We believe that Jesus is as alive today as he was on the first Easter morning and that he is present with us today, even though we cannot see him or physically touch him. We call Jesus “Lord” because he has saved us from the power of death and the power of sin and because, through his sacrifice, we are able to know the fullness of God’s love for us.

Christians also believe that Jesus will one day return to the earth to complete the task of creating a world where justice, peace and love rule and evil is no more. To those who believe in Christ, such an event is seen not with fear but with joyful anticipation. Because Jesus showed that not even death can stop God’s purpose and God’s activity, we know that we have life and hope forever.

Holy Spirit

This triune God is the creator of the universe the savior of the world who has been revealed as the perfect model of humanity in Jesus Christ and is the ongoing presence and power of God in the world.

On Pentecost, the seventh Sunday after Easter, Christians commemorate the coming of the Holy Spirit to Jesus’ early followers. But the Bible contains several earlier references to the Spirit as well — for example, in the accounts of Mary’s conception: “… she was found to be with child from the Holy Spirit” (Matthew 1:18) and “The Holy Spirit will come upon you …” (Luke 1:35); the accounts of Jesus’ baptism: “… he saw the Spirit of God descending like a dove and alighting on him” (Matthew 3:16) and of Jesus sending his disciples out for the first time: “… do not worry about how you are to speak or what you are to say … for it is not you who speak, but the Spirit of your Father speaking through you” (Matthew 10:19-20).

Through the Holy Spirit, God empowers us to grow in faith, make more mature decisions and live more faithful lives. The Spirit gives us the will, as Jesus said, to “be perfect, therefore, as your heavenly Father is perfect” (Matthew 5:48). The Holy Spirit gives believers the authority to accurately interpret the Bible, just as the Spirit enabled the original writers of Scripture to tell truthfully about God, Jesus and everything else we need to know. The Spirit also gives authority to the church to act in God’s name for the good of humanity. The Spirit gives every person a sense of “calling” to a special function in the world, in keeping with God’s providence and Jesus’ summons to “follow him.” Among the “fruits of the spirit” identified by the apostle Paul are love, joy, peace, patience, kindness, goodness, faithfulness, gentleness and self-control (Galatians 5:22).

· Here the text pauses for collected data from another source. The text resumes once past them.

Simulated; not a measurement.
{"formula": "MgCd(AsO4)F", "space_group": "C2/c", "property": "lattice thermal conductivity", "of": {"temperature_K": 300}, "method": {"name": "harmonic phonons by finite displacements in r²SCAN", "program": "Our DFT code for the forces and phonopy 4.13 for the interpolation, with our own scripts for the force constants and sums", "known_error": "In our tests of r²SCAN, 11 of 136 crystals with a measured structure had an imaginary mode, and in 7 crystals whose lowest mode was at 20i to 73i cm⁻¹, VASP's lay within 9 cm⁻¹ of it."}, "notes": ["Wavevectors q are in the reciprocal axes of the conventional cell. After ≡ comes the shortest equivalent one.", "The remaining notes are on the crystal's structure and ground state.", "The gap in r²SCAN is typically 20 to 30% too narrow, by our tests."], "values": {"conductivity_W_per_m_K": null}, "structure": {"cell": {"a": 6.608, "b": 8.859, "c": 7.118, "beta": 113.64}, "sites": [["Mg", "4a", 0, 0, 0], ["Cd", "4e", 0, 0.3354, 0.25], ["As", "4e", 0, 0.6786, 0.25], ["O", "8f", 0.1197, 0.2133, 0.6261], ["O", "8f", 0.1777, 0.4399, 0.9243], ["F", "4e", 0, 0.0834, 0.25]], "relaxed_in": "r²SCAN", "starting_structure": "a calculated one from the Open Quantum Materials Database"}, "ground_state": {"method": "r²SCAN", "program": "our DFT code", "energy_above_hull_meV_per_atom": 0, "magnetic_order": "none"}, "notes_on_the_results": {"notes": ["No conductivity was calculated, since the Boltzmann equation needs every phonon to be real.", "There are imaginary modes at 1 of the 6 wavevectors that were calculated. The lowest calculated mode is 21i cm⁻¹ at the zone-boundary point q = (1, 0, 0) ≡ (0, 1, 0). It has 89% of its kinetic energy on Cd, and moves the atoms mostly along c. Cd moves furthest. So the crystal would probably distort at 0 K, unless zero-point motion prevents it. Heat can make such a structure stable, which harmonic phonons can't show."]}, "run_times": {"this_property": ["Our DFT code, r²SCAN single point, 31 runs (16 atoms, 96 k-points): 31 to 48 s each on 4 vCPUs (Intel Xeon), summing to 23 min.", "Our DFT code, r²SCAN single point, 90 runs (32 atoms, 48 k-points): 13 to 44 s each on 16 vCPUs, summing to 41 min.", "Our DFT code, r²SCAN DFPT permittivity and Born charges with their ground state (16 atoms, 48 k-points, further k-points of its own for the field's response): 23 s on 16 vCPUs (Intel Xeon).", "phonopy, phonon spectrum and thermal properties from given force constants (16 atoms): 6 s on 4 vCPUs (AMD EPYC).", "phonopy, phonon density of states from given force constants (16 atoms): 3 s on 4 vCPUs (AMD EPYC).", "Together these used 13 vCPU-hours."]}}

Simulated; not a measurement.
{"formula": "YScNi10", "space_group": "Pmmm", "property": "magnetic ground state among collinear orders", "method": {"name": "r²SCAN", "program": "dft", "known_error": "On metals of V to Ni other than oxides and halides in our tests, it told rightly whether a magnet has a net moment or is an antiferromagnet in 82 of 96, made strong magnets' net moments 14% too large on average, and gave moments to 13 of 22 that have no magnetic order. Its competing phases and elements may have used any of our builds. Put on one zero, their energies agreed within 0.13 meV per atom in nine of ten, but about one magnetic run in fifty ended in another state."}, "notes": ["The moments are spins alone, and a site's is that within a sphere whose radius is about 0.4 of its atom's shortest bond.", "A label such as Ni1 counts that element's sites, in the structure's order.", "Moments that are too large can reverse the polarisation's sign, as they do in iron.", "In our tests r²SCAN made most magnetic metals' net moments too large, a few by over half. A weak moment can be several times too large, and even a large one may not be real."], "caution": "Some of these results are doubtful; see the notes after them.", "structure": {"cell": {"a": 3.916, "b": 4.77, "c": 8.27}, "sites": [["Y", "1a", 0, 0, 0], ["Sc", "1g", 0, 0.5, 0.5], ["Ni", "1d", 0.5, 0, 0.5], ["Ni", "1f", 0.5, 0.5, 0], ["Ni", "2q", 0, 0, 0.3402], ["Ni", "2r", 0, 0.5, 0.1753], ["Ni", "4v", 0.5, 0.2516, 0.2541]], "relaxed_in": "r²SCAN", "starting_structure": "a calculated one from the Alexandria database"}, "values": {"magnetic_order": "ferromagnetic", "kind_of_order_is_decided_in_this_method": true, "net_moment_μB_per_formula_unit": 3.79, "magnetisation_T": 0.29, "site_moments_μB": {"Y": -0.07, "Sc": -0.12, "Ni1": 0.52, "Ni2": 0.5, "Ni3": 0.4, "Ni4": 0.4, "Ni5": 0.51}, "spin_polarisation_at_fermi_level_percent": -51, "list_of_orders": [{"order": "parallel spins", "energy_meV_per_magnetic_atom": 0}, {"order": "no moments", "energy_meV_per_magnetic_atom": 27}, {"order": "spins opposed in all of the Ni1–Ni1 pairs at 3.92 Å (0.2 μB on only 3/5 of the Ni)", "energy_meV_per_magnetic_atom": 27}]}, "ground_state": {"method": "r²SCAN", "program": "dft", "energy_above_hull_meV_per_atom": 8}, "notes_on_the_results": {"notes": ["By their coarse meshes of k-points, the list's energies can be several meV off.", "The polarisation is averaged over about 0.1 eV, and is negative since it favours the minority spin.", "This is the lowest state found from 34 collinear starts. The list's distances and energies, per Ni, are from rougher runs with fewer k-points, on the structure relaxed from parallel spins. With the two compared states relaxed and with the full k-points, the best other state lies 27 meV per Ni higher."]}}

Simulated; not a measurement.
{"formula": "ScHf2Zn", "space_group": "I4/mmm", "property": "magnetic ground state among collinear orders", "method": {"name": "r²SCAN", "program": "dft", "known_error": "On metals with no moment on V to Ni or in an f shell in our tests, it told rightly whether a magnet has a net moment or is an antiferromagnet in 4 of 7, gave moments to 7 of 18 that have no magnetic order, and made weak magnets' moments several times too large. Its competing phases and elements may have used any of our builds. Put on one zero, their energies agreed within 0.13 meV per atom in nine of ten, but about one magnetic run in fifty ended in another state."}, "notes": ["The moments are spins alone, and a site's is that within a sphere whose radius is about 0.4 of its atom's shortest bond.", "A label such as Hf2 counts that element's sites, in the structure's order.", "The values with spin–orbit coupling rest on a further run, with no atom moved and the spins started along c. All the others leave it out."], "caution": "Some of these results are doubtful; see the notes after them.", "values": {"magnetic_order": "ferromagnetic", "kind_of_order_is_decided_in_this_method": false, "net_moment_μB_per_formula_unit": 0.12, "magnetisation_T": 0.017, "site_moments_μB": {"Sc": 0.04, "Hf2": 0.04}, "spin_polarisation_at_fermi_level_percent": -16, "with_spin_orbit": {"net_spin_moment_μB_per_formula_unit": 0.2}, "without_it_on_the_same_k_points": {"net_spin_moment_μB_per_formula_unit": 0.2}, "list_of_orders": [{"order": "parallel spins", "energy_meV_per_magnetic_atom": 0}, {"order": "no moments", "energy_meV_per_magnetic_atom": 0.4}]}, "structure": {"cell": {"a": 4.531, "c": 15.937}, "sites": [["Sc", "4e", 0, 0, 0.139], ["Hf", "4c", 0, 0.5, 0], ["Hf", "4e", 0, 0, 0.3651], ["Zn", "4d", 0, 0.5, 0.25]], "relaxed_in": "r²SCAN", "starting_structure": "a calculated one from the Alexandria database"}, "ground_state": {"method": "r²SCAN", "program": "dft", "energy_above_hull_meV_per_atom": 68}, "notes_on_the_results": {"notes": ["By their coarse meshes of k-points, the list's energies can be several meV off.", "The polarisation is averaged over about 0.1 eV, and is negative since it favours the minority spin.", "The magnetic order is undecided, since the lowest states are too close to rank with confidence. The values are for one of them. DFT often gives a metal weak moments that the real one lacks, so this one's may not be real.", "This is the lowest state found from eight collinear starts. The list's distances and energies, per magnetic atom, are from rougher runs with fewer k-points, on the structure relaxed from parallel spins. With the full k-points, and relaxed only where that promised a gain, the best other state lies 0.2 meV per magnetic atom higher. The atoms that count as magnetic here are all of the Sc and half of the Hf.", "Its states at the Fermi level have no value with spin–orbit coupling, since the ground state and the further runs with it and without it don't all have the same net moment, which may or may not be the coupling's doing."]}}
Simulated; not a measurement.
{"formula": "K2In2SnO6", "space_group": "C2/m", "property": "band gap", "method": {"name": "HSE06, without phonons or spin–orbit coupling, but for the values that name the coupling", "program": "dft", "known_error": "In our tests on 31 oxides and halides of Zn, Cd, Ga, In, Ge, Sn or Sb, HSE06's gap was nearly always narrower than the measured one, by 0.55 eV on average."}, "notes": ["HSE06's band edges were sought on its k-mesh, at points where the ground state's bands lie at or near their edges, and where its own levels pointed to a narrower gap. So a place that symmetry doesn't fix is usually taken from those bands, and is only rough.", "The change that spin–orbit coupling makes to the gap is from HSE06 made self-consistent with it.", "Coordinates of k are in the reciprocal axes of the conventional cell."], "values": {"band_gap_eV": 3.85, "gap_type": "indirect", "valence_top_at": "near k = (0.28, 1, −0.23)", "conduction_bottom_at": "Γ", "least_direct_gap_eV": 3.96, "least_direct_gap_at": "Γ", "band_gap_with_spin_orbit_eV": 3.85, "least_direct_gap_with_spin_orbit_eV": 3.96}, "structure": {"cell": {"a": 5.625, "b": 9.681, "c": 6.549, "beta": 107.15}, "sites": [["K", "4g", 0, 0.17, 0], ["In", "4h", 0, 0.3347, 0.5], ["Sn", "2c", 0, 0, 0.5], ["O", "4i", 0.2563, 0, 0.3254], ["O", "8j", 0.218, 0.1615, 0.6756]], "relaxed_in": "r²SCAN", "starting_structure": "a calculated one from the Alexandria database"}, "ground_state": {"method": "r²SCAN", "program": "dft", "energy_above_hull_meV_per_atom": 0, "band_gap_eV": 2.91, "band_gap_with_spin_orbit_eV": 2.91, "magnetic_order": "none"}, "run_times": {"this_property": ["HSE06 single point with band energies, 2 runs (11 atoms): 11 s (3×3×3 k-mesh, bands at 1 k-point) and 20 s (63 k-points, bands at 7 k-points) on 16 vCPUs.", "HSE06+SOC single point with band energies (11 atoms, 3×3×3 k-mesh, bands at 1 k-point): 48 s on 16 vCPUs (AMD EPYC).", "Together these used 21 vCPU-minutes."]}}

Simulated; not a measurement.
{"formula": "AgV2AsO8", "space_group": "P-3m1", "property": "Bader charges", "method": {"name": "r²SCAN, with Bader's analysis of the density", "program": "our DFT code", "known_error": "In our tests on over 100 crystals, our DFT code's and VASP's mean charges of an element differed by 0.01 e in the median, and by about 0.3 e at most, in perchlorates, where our DFT code's match a calculation with all the electrons."}, "notes": ["Sites are numbered by element in the order of the structure's list, and are given only where an element's atoms differ by 0.05 e or more.", "A Bader charge is not an oxidation state: in a salt it's usually smaller, and in an alloy it also counts how the atoms share the space.", "Our own script averages the atoms' charges, and gives any maximum of the density on a bond between two like atoms of a non-metal or metalloid to those atoms.", "The remaining notes are on the crystal's structure and ground state.", "r²SCAN puts Cu's and Ag's filled d levels too high, so such a compound's gap is typically 0.8 to 1.5 eV too narrow, and can close."], "values": {"mean_charges_e": {"Ag": 0.79, "V": 2.29, "As": 3.06, "O": -1.05}, "charges_of_unlike_sites_e": {"O1": -0.83, "O2": -1.13}, "mean_basin_volumes_Å3": {"Ag": 18.4, "V": 7.7, "As": 5.5, "O": 15.1}}, "structure": {"cell": {"a": 5.394, "c": 6.414}, "sites": [["Ag", "1a", 0, 0, 0], ["V", "2d", "1/3", "2/3", 0.2483], ["As", "1b", 0, 0, 0.5], ["O", "2d", "1/3", "2/3", -0.001], ["O", "6i", 0.1549, 0.8451, 0.3313]], "relaxed_in": "r²SCAN", "starting_structure": "a calculated one from the Alexandria database"}, "ground_state": {"method": "r²SCAN", "program": "our DFT code", "energy_above_hull_meV_per_atom": 82, "magnetic_order": "none"}, "run_times": {"this_property": ["Our DFT code, r²SCAN single point with Bader charges (12 atoms, 288 k-points): 19 s on 4 vCPUs (AMD EPYC)."]}}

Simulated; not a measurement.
{"formula": "Zr4FeCoAs2", "space_group": "Pm", "property": "plasma frequency and Fermi velocity", "method": {"name": "r²SCAN", "program": "The DFT code and BoltzTraP2 26.3.1", "known_error": "In our tests on 28 metals, its plasma frequencies missed the measured ones by 13% in the median and were mostly too high, most of all in the magnets Fe and FeSn, at 1.7 and 2.6 times the measured."}, "notes": ["BoltzTraP2 interpolated the bands from 549 irreducible k-points. The sums over the Fermi surface are at 300 K, without spin–orbit coupling. The plasma frequency is Drude's, unscreened. All electrons are taken to have one mean free path λ, which isn't calculated. Correlations that make electrons heavier are left out.", "These are the figures of the magnetic order that is given, and can change much with that order.", "The remaining notes are on the crystal's structure and ground state.", "r²SCAN puts the magnetic metals Cr, Fe and Co too low in energy beside many of their compounds, so one that has been made can seem unstable, most of all where that element is among its competing phases.", "r²SCAN can give a metal moments that are too large, or that the real one lacks, and can choose the wrong order."], "structure": {"cell": {"a": 5.388, "b": 3.688, "c": 7.643, "beta": 109.68}, "sites": [["Zr", "1a", 0, 0, 0], ["Zr", "1a", 0.4587, 0, 0.4663], ["Zr", "1b", 0.064, 0.5, 0.6347], ["Zr", "1b", 0.5361, 0.5, 0.1211], ["Fe", "1a", 0.3892, 0, 0.8431], ["Co", "1b", 0.1367, 0.5, 0.2646], ["As", "1a", 0.8977, 0, 0.3437], ["As", "1b", 0.6354, 0.5, 0.7647]], "relaxed_in": "r²SCAN", "starting_structure": "a calculated one from the Open Quantum Materials Database"}, "values": {"plasma_frequency_eV": 2.34, "rms_fermi_velocity_1e5_m_per_s": 2.69, "resistivity_times_mean_free_path_1e-16_ohm_m2": 26.1, "lowest_plasma_frequency_eV": 1.53, "highest_plasma_frequency_eV": 3.1, "resistivity_times_mean_free_path_along_best_axis_1e-16_ohm_m2": 16.1, "resistivity_times_mean_free_path_along_worst_axis_1e-16_ohm_m2": 61.2}, "ground_state": {"method": "r²SCAN", "program": "dft", "energy_above_hull_meV_per_atom": 99, "magnetic_order": "antiferromagnetic"}, "notes_on_the_results": {"notes": ["The plasma frequency is 3.10 eV along b, 2.14 at 10° from a and 1.53 at 10° from the normal to the ab plane, with a root mean square of 2.34. On their own k-mesh, these sums have 0.52 states per eV and atom at the Fermi level.", "The resistivity times λ is 16.1 × 10⁻¹⁶ Ω m² along b, 27.3 at 5° from a and 61.2 at 5° from the normal to the ab plane, with a harmonic mean of 26.1."]}, "run_times": {"this_property": ["r²SCAN single point with band energies, 6 runs (16 atoms, 384 k-points, spin-polarised): from 80 s (bands at 75 k-points) to 3.2 min (bands at 320 k-points) on 16 vCPUs (AMD EPYC), summing to 15 min.", "BoltzTraP2, band interpolation and Boltzmann transport, 3 runs (16 atoms): from 3 s (18 bands, 75 irreducible k-points) to 6 s (20 bands, 549 irreducible k-points) on 4 vCPUs (AMD EPYC), summing to 13 s.", "Together these used 3.9 vCPU-hours."]}}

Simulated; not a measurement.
{"formula": "IrAs3", "space_group": "Im-3", "property": "the elastic constants, and the bulk, shear and Young's moduli, in HSE06", "method": {"name": "small strains in HSE06, starting from the crystal as relaxed in HSE06", "program": "dft", "run_in": "HSE06", "as_run": ["The DFT code strained the relaxed crystal in HSE06. Its stresses are corrected for a coarse k-mesh by runs of r²SCAN."], "in_general": "The crystal is relaxed in HSE06, with D3 dispersion if its ground state is in HSE06+D3 or has layers, chains or molecules, and strained slightly along each independent direction, in its magnetic order. Each cell's atoms are relaxed on a coarse k-mesh, and r²SCAN's change of stress on a fine one corrects for that, except in magnetic, correlated or nearly gapless insulators. The moduli are Hill's means at 0 K. The DFT code relaxes the crystal and each strained cell's atoms, and gives the stresses. Our own scripts combine them and fit the constants.", "caveats": ["Those differ slightly, which adds to the error of any difference between the runs, and can by itself fail a check."]}, "notes": ["The DFT code strained the relaxed crystal in HSE06. Its stresses are corrected for a coarse k-mesh by runs of r²SCAN."], "values": {"bulk_modulus_in_HSE06_in_GPa": 152, "shear_modulus_in_HSE06_in_GPa": 102, "Young's_modulus_in_HSE06_in_GPa": 249}, "structure": {"cell": {"a": 8.476}, "sites": [["Ir", "8c", 0.25, 0.25, 0.25], ["As", "24g", 0, 0.1451, 0.3487]], "relaxed_in": "HSE06", "starting_structure": "a measured one from the Crystallography Open Database"}, "notes_on_the_results": {"notes": ["Elastic constants in GPa (atoms relaxed under strains of about 1%): C₁₁ = 298, C₁₂ = 78.9, C₄₄ = 96.6.", "A polycrystal, by Hill's mean: bulk modulus 152 GPa, shear modulus 102 GPa, Young's modulus 249 GPa, Poisson's ratio 0.23.", "Held at the hybrid's lattice and not its own, and with its atoms relaxed, r²SCAN gives a bulk modulus of 153 GPa and a shear modulus of 99.4 GPa."]}, "run_times": {"this_calculation": ["r²SCAN relaxation in a fixed cell for the elastic constants, 3 runs (16 atoms, 8×8×8 k-mesh): from 19 s (3 steps) to 3.1 min (4 steps) on 16 vCPUs, summing to 4.8 min.", "HSE06 relaxation in a fixed cell for the elastic constants, 2 runs (16 atoms, 2×2×2 k-mesh, 4 steps): 21 s each on 16 vCPUs (Intel Xeon).", "r²SCAN single point for the elastic constants, 2 runs (16 atoms, 2×2×2 k-mesh): 12 s each on 4 vCPUs (Intel Xeon).", "r²SCAN single point for the elastic constants, 2 runs (16 atoms, 8×8×8 k-mesh): 52 s each on 16 vCPUs (Intel Xeon).", "Together these used 1.9 vCPU-hours."]}}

The “Westminster Confession of Faith,” a historic Presbyterian document, refers to the Holy Spirit as a source of God’s grace and “the only efficient agent in the application of redemption.” For all humans, the confession says, the Spirit “convicts them of sin, moves them to repentance and persuades and enables them to embrace Jesus Christ by faith.” It further states that God is willing to give the Spirit to all who ask.

Sin and Salvation

Presbyterians believe the Bible when it says that “all have sinned and fallen short of the glory of God” (Romans 3:23). Unlike crime, which involves the breaking of human law, sin is a condition of the heart or an expression of that condition where we are estranged from God and fail to trust in God. Sin expresses itself in particular acts.

God has always been faithful to the people of Israel and to the church. Presbyterians believe God has offered us salvation because of God’s loving nature. It is not a right or a privilege to be earned by being “good enough.” No one of us is good enough on our own — we are all dependent upon God’s goodness and mercy. From the kindest, most devoted churchgoer to the most blatant sinner, we are all saved solely by the grace of God.

Out of the greatest possible love and compassion God reached out to us and redeemed us through Jesus Christ, the only one who was ever without sin. Through Jesus’ death and resurrection God triumphed over sin.

Presbyterians believe it is through the action of God working in us that we become aware of our sinfulness and our need for God’s mercy and forgiveness. Just as a parent is quick to welcome a wayward child who has repented of rebellion, God is willing to forgive our sins if we but confess them and ask for forgiveness in the name of Christ.